What the task requires >> Repeat the listing in full. Nothing may be added or left out.

The data >>

= = =

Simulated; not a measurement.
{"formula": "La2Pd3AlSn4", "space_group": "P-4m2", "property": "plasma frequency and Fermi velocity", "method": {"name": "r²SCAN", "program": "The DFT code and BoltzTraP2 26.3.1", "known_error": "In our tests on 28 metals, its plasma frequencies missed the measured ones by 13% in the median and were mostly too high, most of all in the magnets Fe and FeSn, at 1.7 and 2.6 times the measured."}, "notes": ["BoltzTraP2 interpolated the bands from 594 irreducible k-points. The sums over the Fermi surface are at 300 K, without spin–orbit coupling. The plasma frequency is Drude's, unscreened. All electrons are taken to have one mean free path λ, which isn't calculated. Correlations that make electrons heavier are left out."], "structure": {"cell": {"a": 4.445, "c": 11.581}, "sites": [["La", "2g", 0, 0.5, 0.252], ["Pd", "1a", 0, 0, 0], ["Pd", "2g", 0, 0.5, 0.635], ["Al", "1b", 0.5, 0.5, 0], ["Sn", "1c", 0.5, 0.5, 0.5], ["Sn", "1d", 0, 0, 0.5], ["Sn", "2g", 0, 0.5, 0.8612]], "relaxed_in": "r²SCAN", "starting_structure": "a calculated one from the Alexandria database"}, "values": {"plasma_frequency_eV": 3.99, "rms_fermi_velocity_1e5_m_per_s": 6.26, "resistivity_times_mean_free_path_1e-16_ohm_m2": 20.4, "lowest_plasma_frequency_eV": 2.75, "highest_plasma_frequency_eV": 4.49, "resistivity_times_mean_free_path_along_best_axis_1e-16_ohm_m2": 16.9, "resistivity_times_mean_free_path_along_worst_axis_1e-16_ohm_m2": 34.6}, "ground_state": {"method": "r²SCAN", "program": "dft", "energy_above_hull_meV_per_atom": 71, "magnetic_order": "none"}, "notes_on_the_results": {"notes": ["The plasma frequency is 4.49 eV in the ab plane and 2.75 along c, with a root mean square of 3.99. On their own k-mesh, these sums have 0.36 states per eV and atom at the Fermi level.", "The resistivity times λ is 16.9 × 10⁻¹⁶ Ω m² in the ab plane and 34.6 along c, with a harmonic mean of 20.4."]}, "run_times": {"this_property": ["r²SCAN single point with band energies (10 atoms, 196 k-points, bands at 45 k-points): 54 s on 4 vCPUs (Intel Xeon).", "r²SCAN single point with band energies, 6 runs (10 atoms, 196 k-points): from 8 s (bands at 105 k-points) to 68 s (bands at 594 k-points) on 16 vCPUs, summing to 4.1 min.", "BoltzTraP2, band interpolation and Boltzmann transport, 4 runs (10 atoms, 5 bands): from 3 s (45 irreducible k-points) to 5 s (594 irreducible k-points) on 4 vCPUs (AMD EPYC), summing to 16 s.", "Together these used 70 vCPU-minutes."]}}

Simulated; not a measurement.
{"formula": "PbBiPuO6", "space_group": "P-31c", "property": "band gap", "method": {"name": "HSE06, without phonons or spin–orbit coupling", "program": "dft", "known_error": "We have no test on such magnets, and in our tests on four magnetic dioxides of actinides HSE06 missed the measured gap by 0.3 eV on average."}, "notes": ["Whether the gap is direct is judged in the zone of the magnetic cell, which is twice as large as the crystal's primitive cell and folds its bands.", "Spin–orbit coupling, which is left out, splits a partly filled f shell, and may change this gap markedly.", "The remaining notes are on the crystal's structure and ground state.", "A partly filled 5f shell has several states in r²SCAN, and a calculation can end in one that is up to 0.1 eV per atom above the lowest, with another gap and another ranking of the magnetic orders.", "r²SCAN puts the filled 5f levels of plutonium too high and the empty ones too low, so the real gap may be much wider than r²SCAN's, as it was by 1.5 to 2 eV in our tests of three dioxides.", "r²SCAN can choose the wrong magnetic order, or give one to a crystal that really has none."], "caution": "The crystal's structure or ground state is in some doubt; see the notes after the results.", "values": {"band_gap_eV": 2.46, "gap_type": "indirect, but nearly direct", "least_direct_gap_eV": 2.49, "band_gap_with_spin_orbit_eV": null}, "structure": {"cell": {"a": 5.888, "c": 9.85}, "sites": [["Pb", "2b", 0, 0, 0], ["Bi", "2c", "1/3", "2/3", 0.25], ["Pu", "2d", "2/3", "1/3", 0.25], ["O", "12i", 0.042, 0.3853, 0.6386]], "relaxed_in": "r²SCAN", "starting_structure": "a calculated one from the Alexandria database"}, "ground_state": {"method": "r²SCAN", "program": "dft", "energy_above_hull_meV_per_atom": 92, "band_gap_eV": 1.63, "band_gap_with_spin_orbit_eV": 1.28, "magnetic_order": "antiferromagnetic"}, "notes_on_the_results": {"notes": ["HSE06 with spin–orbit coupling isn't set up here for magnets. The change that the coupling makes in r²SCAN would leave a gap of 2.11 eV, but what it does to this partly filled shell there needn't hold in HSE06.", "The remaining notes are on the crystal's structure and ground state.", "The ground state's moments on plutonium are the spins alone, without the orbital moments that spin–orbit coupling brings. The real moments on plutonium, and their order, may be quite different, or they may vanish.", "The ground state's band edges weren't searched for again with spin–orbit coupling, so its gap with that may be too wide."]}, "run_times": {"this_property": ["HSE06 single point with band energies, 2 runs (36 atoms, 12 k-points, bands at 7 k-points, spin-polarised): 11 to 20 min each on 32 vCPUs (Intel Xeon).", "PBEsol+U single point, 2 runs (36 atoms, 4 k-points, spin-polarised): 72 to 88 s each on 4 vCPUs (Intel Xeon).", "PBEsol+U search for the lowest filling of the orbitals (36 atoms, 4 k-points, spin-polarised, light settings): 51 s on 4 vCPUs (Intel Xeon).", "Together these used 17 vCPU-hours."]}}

= = =

Problem solution >>
Simulated; not a measurement.
{"formula": "La2Pd3AlSn4", "space_group": "P-4m2", "property": "plasma frequency and Fermi velocity", "method": {"name": "r²SCAN", "program": "The DFT code and BoltzTraP2 26.3.1", "known_error": "In our tests on 28 metals, its plasma frequencies missed the measured ones by 13% in the median and were mostly too high, most of all in the magnets Fe and FeSn, at 1.7 and 2.6 times the measured."}, "notes": ["BoltzTraP2 interpolated the bands from 594 irreducible k-points. The sums over the Fermi surface are at 300 K, without spin–orbit coupling. The plasma frequency is Drude's, unscreened. All electrons are taken to have one mean free path λ, which isn't calculated. Correlations that make electrons heavier are left out."], "structure": {"cell": {"a": 4.445, "c": 11.581}, "sites": [["La", "2g", 0, 0.5, 0.252], ["Pd", "1a", 0, 0, 0], ["Pd", "2g", 0, 0.5, 0.635], ["Al", "1b", 0.5, 0.5, 0], ["Sn", "1c", 0.5, 0.5, 0.5], ["Sn", "1d", 0, 0, 0.5], ["Sn", "2g", 0, 0.5, 0.8612]], "relaxed_in": "r²SCAN", "starting_structure": "a calculated one from the Alexandria database"}, "values": {"plasma_frequency_eV": 3.99, "rms_fermi_velocity_1e5_m_per_s": 6.26, "resistivity_times_mean_free_path_1e-16_ohm_m2": 20.4, "lowest_plasma_frequency_eV": 2.75, "highest_plasma_frequency_eV": 4.49, "resistivity_times_mean_free_path_along_best_axis_1e-16_ohm_m2": 16.9, "resistivity_times_mean_free_path_along_worst_axis_1e-16_ohm_m2": 34.6}, "ground_state": {"method": "r²SCAN", "program": "dft", "energy_above_hull_meV_per_atom": 71, "magnetic_order": "none"}, "notes_on_the_results": {"notes": ["The plasma frequency is 4.49 eV in the ab plane and 2.75 along c, with a root mean square of 3.99. On their own k-mesh, these sums have 0.36 states per eV and atom at the Fermi level.", "The resistivity times λ is 16.9 × 10⁻¹⁶ Ω m² in the ab plane and 34.6 along c, with a harmonic mean of 20.4."]}, "run_times": {"this_property": ["r²SCAN single point with band energies (10 atoms, 196 k-points, bands at 45 k-points): 54 s on 4 vCPUs (Intel Xeon).", "r²SCAN single point with band energies, 6 runs (10 atoms, 196 k-points): from 8 s (bands at 105 k-points) to 68 s (bands at 594 k-points) on 16 vCPUs, summing to 4.1 min.", "BoltzTraP2, band interpolation and Boltzmann transport, 4 runs (10 atoms, 5 bands): from 3 s (45 irreducible k-points) to 5 s (594 irreducible k-points) on 4 vCPUs (AMD EPYC), summing to 16 s.", "Together these used 70 vCPU-minutes."]}}

Simulated; not a measurement.
{"formula": "PbBiPuO6", "space_group": "P-31c", "property": "band gap", "method": {"name": "HSE06, without phonons or spin–orbit coupling", "program": "dft", "known_error": "We have no test on such magnets, and in our tests on four magnetic dioxides of actinides HSE06 missed the measured gap by 0.3 eV on average."}, "notes": ["Whether the gap is direct is judged in the zone of the magnetic cell, which is twice as large as the crystal's primitive cell and folds its bands.", "Spin–orbit coupling, which is left out, splits a partly filled f shell, and may change this gap markedly.", "The remaining notes are on the crystal's structure and ground state.", "A partly filled 5f shell has several states in r²SCAN, and a calculation can end in one that is up to 0.1 eV per atom above the lowest, with another gap and another ranking of the magnetic orders.", "r²SCAN puts the filled 5f levels of plutonium too high and the empty ones too low, so the real gap may be much wider than r²SCAN's, as it was by 1.5 to 2 eV in our tests of three dioxides.", "r²SCAN can choose the wrong magnetic order, or give one to a crystal that really has none."], "caution": "The crystal's structure or ground state is in some doubt; see the notes after the results.", "values": {"band_gap_eV": 2.46, "gap_type": "indirect, but nearly direct", "least_direct_gap_eV": 2.49, "band_gap_with_spin_orbit_eV": null}, "structure": {"cell": {"a": 5.888, "c": 9.85}, "sites": [["Pb", "2b", 0, 0, 0], ["Bi", "2c", "1/3", "2/3", 0.25], ["Pu", "2d", "2/3", "1/3", 0.25], ["O", "12i", 0.042, 0.3853, 0.6386]], "relaxed_in": "r²SCAN", "starting_structure": "a calculated one from the Alexandria database"}, "ground_state": {"method": "r²SCAN", "program": "dft", "energy_above_hull_meV_per_atom": 92, "band_gap_eV": 1.63, "band_gap_with_spin_orbit_eV": 1.28, "magnetic_order": "antiferromagnetic"}, "notes_on_the_results": {"notes": ["HSE06 with spin–orbit coupling isn't set up here for magnets. The change that the coupling makes in r²SCAN would leave a gap of 2.11 eV, but what it does to this partly filled shell there needn't hold in HSE06.", "The remaining notes are on the crystal's structure and ground state.", "The ground state's moments on plutonium are the spins alone, without the orbital moments that spin–orbit coupling brings. The real moments on plutonium, and their order, may be quite different, or they may vanish.", "The ground state's band edges weren't searched for again with spin–orbit coupling, so its gap with that may be too wide."]}, "run_times": {"this_property": ["HSE06 single point with band energies, 2 runs (36 atoms, 12 k-points, bands at 7 k-points, spin-polarised): 11 to 20 min each on 32 vCPUs (Intel Xeon).", "PBEsol+U single point, 2 runs (36 atoms, 4 k-points, spin-polarised): 72 to 88 s each on 4 vCPUs (Intel Xeon).", "PBEsol+U search for the lowest filling of the orbitals (36 atoms, 4 k-points, spin-polarised, light settings): 51 s on 4 vCPUs (Intel Xeon).", "Together these used 17 vCPU-hours."]}}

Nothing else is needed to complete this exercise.